Calculating Protons after 2 Seconds - R and C Values

[chevycamaro1987]

1. A capacitor where C=1X10^-5 F and R= 1X10^6, there's 1000 electrons on the plate at t=0. How would I find the number of protons after 2 seconds?



2. half life= .7Tm, mean life=RC



3. I put the R and C values into get the mean life and got an answer of 7 seconds, and than to find the halflife, I multiplied the mean life by .7 and got 10 seconds. I just don't know where to go from there though. I know the answer is 820, but I don't know how to get that answer.
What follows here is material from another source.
0.0754, 0.834], ["Al", 0.8259, 0.6744, 0.8481], ["O", 0.0606, 0.9591, 0.4103], ["O", 0.8255, 0.1443, 0.3358], ["O", 0.5356, 0.2431, 0.4925], ["O", 0.0432, 0.9184, 0.6874], ["N", 0.3201, 0.6074, 0.3236], ["O", 0.6078, 0.9433, 0.3894], ["Al", 0.577, 0.601, 0.7877], ["N", 0.2912, 0.5062, 0.8911], ["O", 0.3323, 0.7597, 0.4535], ["Al", 0.5214, 0.9366, 0.3287], ["Al", 0.8451, 0.6281, 0.6398], ["Al", 0.7717, 0.0263, 0.3829], ["O", 0.0693, 0.6263, 0.3261], ["O", 0.091, 0.6021, 0.5143], ["Al", 0.6893, 0.3468, 0.6512], ["O", 0.5594, 0.8475, 0.2906], ["O", 0.4101, 0.3873, 0.693], ["Al", 0.2351, 0.6481, 0.6796], ["Al", 0.9516, 0.9299, 0.3597], ["Al", 0.735, 0.2174, 0.318], ["Al", 0.771, 0.0244, 0.6852], ["O", 0.6694, 0.2684, 0.5939], ["O", 0.0405, 0.0204, 0.7913], ["O", 0.966, 0.0937, 0.5223], ["Al", 0.79, 0.6239, 0.4394], ["O", 0.5729, 0.7442, 0.7869], ["Al", 0.3256, 0.3139, 0.7529], ["O", 0.2741, 0.2854, 0.824], ["Al", 0.5153, 0.4737, 0.562], ["O", 0.1057, 0.7615, 0.4495], ["O", 0.3956, 0.8761, 0.6167], ["O", 0.5589, 0.8206, 0.6024], ["O", 0.1706, 0.8791, 0.7631], ["O", 0.7694, 0.3766, 0.8455], ["O", 0.9954, 0.9964, 0.609], ["Al", 0.2157, 0.4306, 0.3106], ["Al", 0.4026, 0.0429, 0.3648], ["Al", 0.9921, 0.4672, 0.3576], ["Al", 0.8361, 0.0725, 0.5624], ["Al", 0.1299, 0.4365, 0.4285], ["Al", 0.6499, 0.7721, 0.4071], ["Al", 0.3056, 0.8817, 0.7335], ["O", 0.7297, 0.7176, 0.4403], ["O", 0.7451, 0.0365, 0.7512], ["O", 0.9256, 0.3594, 0.761], ["O", 0.6538, 0.5673, 0.7385], ["Al", 0.9472, 0.6771, 0.3332], ["O", 0.0553, 0.5292, 0.4172], ["Al", 0.2932, 0.4342, 0.829], ["O", 0.322, 0.7026, 0.8325], ["N", 0.509, 0.3171, 0.8857], ["Al", 0.902, 0.9049, 0.8183], ["Al", 0.9878, 0.2032, 0.3609], ["O", 0.8181, 0.1206, 0.6259], ["O", 0.3369, 0.4014, 0.3392], ["Al", 0.3855, 0.236, 0.8399], ["O", 0.6417, 0.1909, 0.7672], ["Al", 0.0292, 0.1879, 0.468], ["Al", 0.4755, 0.8313, 0.6621], ["O", 0.5607, 0.2859, 0.6912], ["Al", 0.573, 0.4398, 0.698], ["Al", 0.5502, 0.3873, 0.4696], ["O", 0.5722, 0.1036, 0.3305], ["O", 0.1949, 0.9467, 0.6077], ["O", 0.5048, 0.9571, 0.5076], ["Al", 0.1951, 0.5727, 0.8565], ["O", 0.818, 0.3701, 0.3536], ["Al", 0.4424, 0.0724, 0.4865], ["O", 0.5422, 0.7757, 0.4522], ["O", 0.2467, 0.8349, 0.5447], ["O", 0.6483, 0.4701, 0.5296], ["O", 0.6931, 0.4933, 0.6492], ["O", 0.1557, 0.6502, 0.6188], ["Al", 0.6949, 0.7895, 0.6041], ["Al", 0.3183, 0.3649, 0.4567], ["O", 0.4772, 0.3299, 0.5962], ["Al", 0.2484, 0.7134, 0.3319], ["Al", 0.7351, 0.4563, 0.3658], ["O", 0.5771, 0.395, 0.3349], ["O", 0.9365, 0.0516, 0.6997], ["Al", 0.1139, 0.9061, 0.459], ["H", 0.7393, 0.3228, 0.2444], ["H", 0.0998, 0.314, 0.2392], ["H", 0.5524, 0.3243, 0.2348], ["H", 0.5582, 0.6026, 0.2337], ["H", 0.25, 0.4399, 0.9182], ["H", 0.373, 0.575, 0.906], ["H", 0.5035, 0.2563, 0.9126], ["H", 0.9211, 0.8548, 0.907]]}, "definitions": "The barrier for holes is the channel's valence edge less the insulator's, and that for electrons is the insulator's conduction edge less the channel's. By our own rule, the glass's valence edge passes over one filled level for every 20 anions, which in oxides usually puts it 0.2 to 0.7 eV under the highest, and with nitrogen can put it further. Its conduction edge passes over up to as many empty levels that are spread over fewer than ten atoms.", "run_times": ["r²SCAN and HSE06 on the channel in our DFT code, 2 runs (3 to 12 atoms): 17 to 235 s each on 16 vCPUs (AMD EPYC, Intel Xeon).", "melt, quench and vibrations of the glass with PET-MAD, 6 runs (124 atoms): 1,336 to 3,092 s each on 4 vCPUs (AMD EPYC, Intel Xeon).", "r²SCAN relaxation of the glass in our DFT code, 6 runs (124 atoms): 96 to 401 s each on 16 vCPUs (AMD EPYC, Intel Xeon).", "levels of the glass in our DFT code, once with HSE06 and twice with dielectric-dependent PBE0, 6 runs (124 atoms): 102 to 258 s each on 16 vCPUs (AMD EPYC, Intel Xeon).", "melt and quench of the film with PET-MAD, 16 runs (184 atoms): 1,417 to 3,741 s each on 4 vCPUs (AMD EPYC, Intel Xeon).", "relaxation of the sheet on the film with PET-MAD and D3, 16 runs (220 atoms): 373 to 1,086 s each on 4 vCPUs (AMD EPYC, Intel Xeon).", "r²SCAN+rVV10 relaxation of the stack in our DFT code, 16 runs (220 atoms): 95 to 338 s each on 16 vCPUs (AMD EPYC, Intel Xeon)."]}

Is there a formula where I can put in the number of seconds using the mean life and half life to get the answer?

 

[andrevdh]

Use the equation

$$Q = CV$$

 

[chevycamaro1987]

Use the equation

$$Q = CV$$

I tried using that formula but what do I insert for V? I put in 2 seconds and it didnt work, i tried working backwards, that didnt work either...what am i doing wrong?

 

[tim_lou]

V is voltage. Relate voltage to current and then Charge to current, you'll get a differential equation.

 

[andrevdh]

The capacitor start out with a charge of

$$1.60 \times 10^{-16}\ C$$

this means that the initial voltage over the cap will be

$$V_o = \frac{1.60 \times 10^{-16}}{C}$$

or rather... the RC discharge equation of the cap

$$V = V_o e^{-\frac{t}{\tau}}$$

can be rewritten for the decay of the charge on the cap using the relation

$$Q = CV$$